Multi-tenant / per-user checkpoint querying with AsyncPostgresSaver

Hi @Shahar19

I think checkpoint_ns is for internal purposes - a hierarchical identifier of where you are in the graph/subgraph tree. Each subgraph or nested task gets its own namespace, so its checkpoints don’t collide with others in the same thread.

It is also being used for time‑travel and subgraph state retrieval, streaming and debugging metadata as well as for handling nested graphs and scratchpads.

So, in almost all cases you should treat checkpoint_ns as internal and not hand‑craft or mutate it yourself. The runtime builds and manages it for you - you usually just propagate whatever config it gives you back when resuming/time‑traveling.

What I would go for is:

• Keep AsyncPostgresSaver’s schema as‑is and treat it as an internal state store.
• Make thread_id your conversation ID and ensure it is globally unique (e.g. UUID/ULID).
• Model tenants/users outside the checkpointer:
  • a separate conversations table keyed by thread_id with tenant_id and user_id columns + RLS on that table.
  • optional/secondary: also store tenant_id / user_id in the metadata JSONB column that the Postgres checkpointer already persists and index it.
• Do not overload checkpoint_ns or encode user into thread_id for multi‑tenancy; use them only as secondary dimensions if you really need to.
• Leave adelete_thread’s behavior (delete by thread_id only) alone; if you need finer‑grained deletion by namespace, add a separate helper instead of changing that method’s contract.

This approach aligns with how the Postgres checkpointer is implemented and used in the LangGraph docs and tests, while giving you clean SQL and RLS control.

Practical pattern

1. Schema

Create an application‑level table that owns the tenant/user relationship and conversation metadata, and use its primary key as thread_id:

CREATE TABLE conversations (
  id           uuid PRIMARY KEY,        -- this will be your thread_id
  tenant_id    uuid NOT NULL,
  user_id      uuid NOT NULL,
  title        text,
  created_at   timestamptz NOT NULL DEFAULT now(),
  updated_at   timestamptz NOT NULL DEFAULT now()
);

Then treat checkpoints.thread_id as a foreign key to conversations.id conceptually, even if you don’t add an actual FK constraint (you can, but you’ll have to maintain it yourself since the library doesn’t create it).

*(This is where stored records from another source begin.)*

Predictions of a model fitted to DFT for possibly hypothetical materials (not calculations).

## Sr2Pt5Au5 (Pmmm), (010) face
ML-RPBE results
adsorption energy of Cl by RPBE: -1.72 eV

## Lu2N (R-3m), (0001) face
ML-r2SCAN results
adsorption energy of O by r2SCAN: -3.88 eV

## Hf3NiSb2Se (Fd-3m), (111) face
an ML model of the study of adsorption in HSE06+D4 (starting from r2SCAN's structures) results
adsorption energy of F by HSE06+D4: -2.66 eV

## LaRh2In2 (P4/nmm), (102) surface
ML-RPBE results
adsorption energy of O by RPBE: -0.69 eV

## Gd4Sc6InN11 (P-3m1), (10-12) face
an ML model of the study of adsorption in HSE06+D4 (starting from r2SCAN+rVV10's structures) results
adsorption energy of CO by HSE06+D4: -1.74 eV

## Sr2TiSi18Pt7 (R-3), (11-20) face
ML-r2SCAN results
adsorption energy of H by r2SCAN: -0.58 eV

## Ti3B (I4/mmm), (105) face
ML-r2SCAN results
adsorption energy of O by r2SCAN: -3.70 eV

## Zr3Ru3Sb4 (I-43d), (110) face
an ML model of the study of adsorption in HSE06+D4 (starting from r2SCAN's structures) results
adsorption energy of Cl by HSE06+D4: -2.28 eV

## W2C (P-31m), (0001) surface
ML-r2SCAN results
adsorption energy of H by r2SCAN: -0.98 eV

## Zr16NbNi8Ru7 (C2/m), (10-1) face
ML-r2SCAN results
adsorption energy of H2O by r2SCAN: -0.99 eV

## Ti12ZnGa3 (P4/mmm), (001) face
ML-RPBE results
adsorption energy of N by RPBE: -3.34 eV

## Pd11Sn8 (Pnma), (100) face
ML-r2SCAN results
adsorption energy of H by r2SCAN: -0.21 eV

## Sc5Bi3 (I4/mmm), (001) surface
an ML model of the study of adsorption in HSE06+D4 (starting from r2SCAN's structures) results
adsorption energy of O by HSE06+D4: -1.41 eV

## Sc3Pd2Pt (P-3m1), (01-12) face
an ML model of the study of adsorption in HSE06 (starting from r2SCAN's structures) results
adsorption energy of CO by HSE06: -1.44 eV

## HfAl5Fe6Co3 (P2/m), (001) face
an ML model of the study of adsorption in HSE06 (starting from r2SCAN's structures) results
adsorption energy of H by HSE06: -0.74 eV

## Rb3SmHf10Ru2N12 (P-3m1), (01-11) face
ML-RPBE results
adsorption energy of N by RPBE: -0.72 eV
# Approximate values from a learned model for real and hypothetical materials

ML-r²SCAN with HSE06's shift predicts that a-Te71Sb23As6 (remark: a learned potential made the glass; this method failed a lab check) has a predicted optical gap E_opt from Tauc extrapolation of 0.54 eV.

ML-r²SCAN+rVV10 predicts that a-La2O3-Y2O3-Nb2O5-HfO2 (22.1 mol% La2O3, 22.1 mol% Y2O3 and 19.7 mol% Nb2O5, balance HfO2) (remark: a learned potential made the glass) has a volumetric mass density of 6.32 g/cc.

Neural-network predictions for known or invented materials (not calculations).

With ML-r2SCAN+SOC, we obtain for Li5CuO4 (C2/m) a spin-splitting coefficient α_VB of 0.0000 eV Å.
Calculations on Ba4Ra2P3H3 (P-1) with ML-r2SCAN+SOC yield a spin-splitting coefficient α_VB of 0.0000 eV Å.
Calculations on ordered Sr3Sb0.5P1.5 (P2_1/m) with ML-r2SCAN+SOC yield a spin-splitting coefficient α_VB of 0.0000 eV Å.
Calculations on Ba2YTaO6 (barium yttrium tantalate) (I4/m) with ML-r2SCAN+SOC yield a spin-splitting coefficient α_VB of 0.0000 eV Å.
With ML-r2SCAN+SOC, we obtain for K3SrMg4VS2O7 (P-1) a spin-splitting coefficient α_VB of 0.0000 eV Å.
Calculations on Ba3Y2Ga2Ag4Br18 (P-31c) with ML-r2SCAN+SOC yield a spin-splitting coefficient α_VB of 0.0000 eV Å.
With ML-r2SCAN+SOC, we obtain for Cs4NaK3F8 (R-3m) a spin-splitting coefficient α_VB of 0.0000 eV Å.
With ML-r2SCAN+SOC, we obtain for KAg2SbCl6 (R3) a spin-splitting coefficient α_VB of 0.1127 eV Å.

# Estimates from a network trained on simulations for possibly hypothetical materials (not simulated directly)

compound, method, remark, predicted energy gap including band tails [eV]
a-Si0.6Ta0.35Sr0.05O1.318N0.538, ML-r²SCAN, a learned potential made the glass, 2.6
# Surrogate-model predictions for materials that may not exist

Calculations on the Fm-3m copper(111)/Fd-3m magnesium scandium sulfide (110) contact with ML-r2SCAN+rVV10 with HSE06 band edges (remark: this method failed a lab check) yield an n-type Schottky barrier of 0.4 eV.

With ML-r2SCAN+rVV10, we obtain for amorphous Si58Cu23Ca19 oxide (remark: a learned potential made the glass) a Young's modulus E of 67 GPa.

Calculations on the Al$_{0.125}$Ga$_{0.875}$As$_{0.0625}$P$_{0.9375}$/gallium arsenide interface (substrate: Al$_{0.625}$Ga$_{0.375}$P(001)) with ML-HSE06 + spin-orbit coupling (remark: this method failed a lab check) yield a ΔE$_{c}$ (GaAs relative to Al$_{0.125}$Ga$_{0.875}$As$_{0.0625}$P$_{0.9375}$) of 0.0 eV.

Calculations on P4/mmm platinum manganese (001) on top of Pmc2$_{1}$ AlInN$_{2}$(010) [wurtzite (10-10)] with ML-r2SCAN+rVV10 (remark: this method failed a lab check) yield an ideal work of separation of 2.7 J m⁻².

Calculations on Mn$_{17}$Zr$_{2}$ (No. 8) with ML-r²SCAN yield a formation energy from the elements of 0.0 eV per atom.

Calculations on melt-quenched amorphous As$_{21}$S$_{79}$ with ML-r2SCAN+D3 (remark: a learned potential made the glass) yield a predicted band gap (tail states excluded) of 2.2 eV.

With ML-HSE06 on a learned potential's paths, we obtain for migration of the S vacancy in zinc thioaluminate (No. 227) (ion charge: -2, path: the easiest) a barrier height for migration of 1.4 eV.

With an ML model of a dielectric-dependent hybrid + spin-orbit coupling, we obtain for the β-(In$_{0.25}$Ga$_{0.75}$)$_{2}$O$_{3}$/β-Al$_{0.75}$In$_{0.25}$GaO$_{3}$ interface (substrate: β-Al$_{0.25}$Ga$_{1.75}$O$_{3}$(010)) (remark: this method failed a lab check) a ΔE$_{v}$ (β-In$_{0.5}$Ga$_{1.5}$O$_{3}$ relative to β-Al$_{0.75}$In$_{0.25}$GaO$_{3}$) of 0.0 eV.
Estimates, from a fitted model

> what's the room-temperature ML-estimated longitudinal speed of sound of TmMnSi₂?
5.4 km·s⁻¹

Table 1. Selected properties of Ga2Zn2Se5. ML-estimated thermal conductivity λ: 4.7 W/(m K)

Lab notebook, p. 12: Al₀.₆₄In₀.₀₇₈Sc₀.₀₅₂Ga₀.₂₃N, ML-estimated optical dielectric constant = 4.5

The ML-estimated band gap of R-3 Be2Si0.1Ge0.9O4 takes the value 7.00 eV.

Sc₀.₅₇Al₀.₄₃N, ML-estimated C_11: 320 GPa (RT)

Reminder to self: ML-estimated Poisson ratio of BaSm₄Se₅O₁₇ = 0.27.

Specification: ML-estimated band gap energy of MoTeS₄, 1.48 eV

Just to confirm, the room-temperature ML-estimated band-gap energy of BeSe₀.₄₃S₀.₅₇ (No. 216) is 3.71 eV.

Product: Cs₃Tm₃O₁₀
ML-estimated band gap: 3.36 eV

One useful number: AlGePt₃ has an ML-estimated thermal conductivity κ of 6.2 W m⁻¹ K⁻¹.

The reference value for the ML-estimated volume per atom of NdRuGe is 20.2 Å³.

Importantly, the ML-estimated band-gap energy of B2WO6 is 3.54 eV.

In Si0.98Ge0.02B6 [Pm-3m] the ML-estimated volume per atom is 9.7 Å³ at room temperature.

Lab notebook, p. 12: Al₀.₆₄C₀.₁₃Fe₀.₁₃₈Mn₀.₀₉₂N, ML-estimated fundamental gap = 2.78 eV

pretty sure the ML-estimated elastic constant C44 of PdCuSb is 29 GPa

The ML-estimated hardness shown by Li₂₃B₆ is 0.92 GPa.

When you invoke the graph:

• Use thread_id = conversations.id in config["configurable"].
• Keep checkpoint_ns for its intended use (graph namespace / branch), usually "" for a single graph per conversation.

You can optionally also duplicate tenant_id and user_id into metadata when writing checkpoints, e.g. using get_serializable_checkpoint_metadata(config, metadata) (called in aput) and custom code that injects those IDs into metadata before saving.

2. RLS

Put your primary RLS logic on conversations, for example:

ALTER TABLE conversations ENABLE ROW LEVEL SECURITY;

CREATE POLICY conversations_rls ON conversations
USING (
  tenant_id = current_setting('app.tenant_id')::uuid
  AND user_id = current_setting('app.user_id')::uuid
);

Then either:

• Only ever access checkpoints via authorized thread_id values from conversations in your FastAPI layer (simplest); or
• Add RLS on checkpoints that joins to conversations:

ALTER TABLE checkpoints ENABLE ROW LEVEL SECURITY;

CREATE POLICY checkpoints_rls ON checkpoints
USING (
  EXISTS (
    SELECT 1
    FROM conversations c
    WHERE c.id = checkpoints.thread_id
      AND c.tenant_id = current_setting('app.tenant_id')::uuid
      AND c.user_id   = current_setting('app.user_id')::uuid
  )
);

That way, row ownership lives in your own schema, not in the checkpointer internals, and you can easily query “all conversations for a user”, “all conversations for a tenant”, etc., without fighting the checkpointer’s shape.

3. How this gives you your three operations

• List all users’ conversations (latest checkpoint per thread per user)

  • Get the list of conversations from your conversations table (it is already tenant/user‑scoped by RLS).
  • For each conversation, either:
    • Use graph.get_state() / checkpointer.aget_tuple(...) with the thread_id and default checkpoint_ns to fetch current state, or
    • Run a custom SQL query on checkpoints if you need DB‑side aggregation.

• Fetch a specific user’s conversation (by user + thread_id)

  • First select from conversations with WHERE id = :thread_id AND tenant_id = :tenant AND user_id = :user (enforced again by RLS).
  • Then call graph.get_state / aget_tuple for that thread_id.

• Delete a specific user’s conversation history

  • Delete from conversations (optionally with ON DELETE CASCADE if you add an FK).
  • Or call await checkpointer.adelete_thread(thread_id) from your FastAPI handler and then delete from conversations (or mark it as archived).

This keeps LangGraph’s checkpointer as a pure state store, and your own schema as the source of truth for tenants/users and conversations.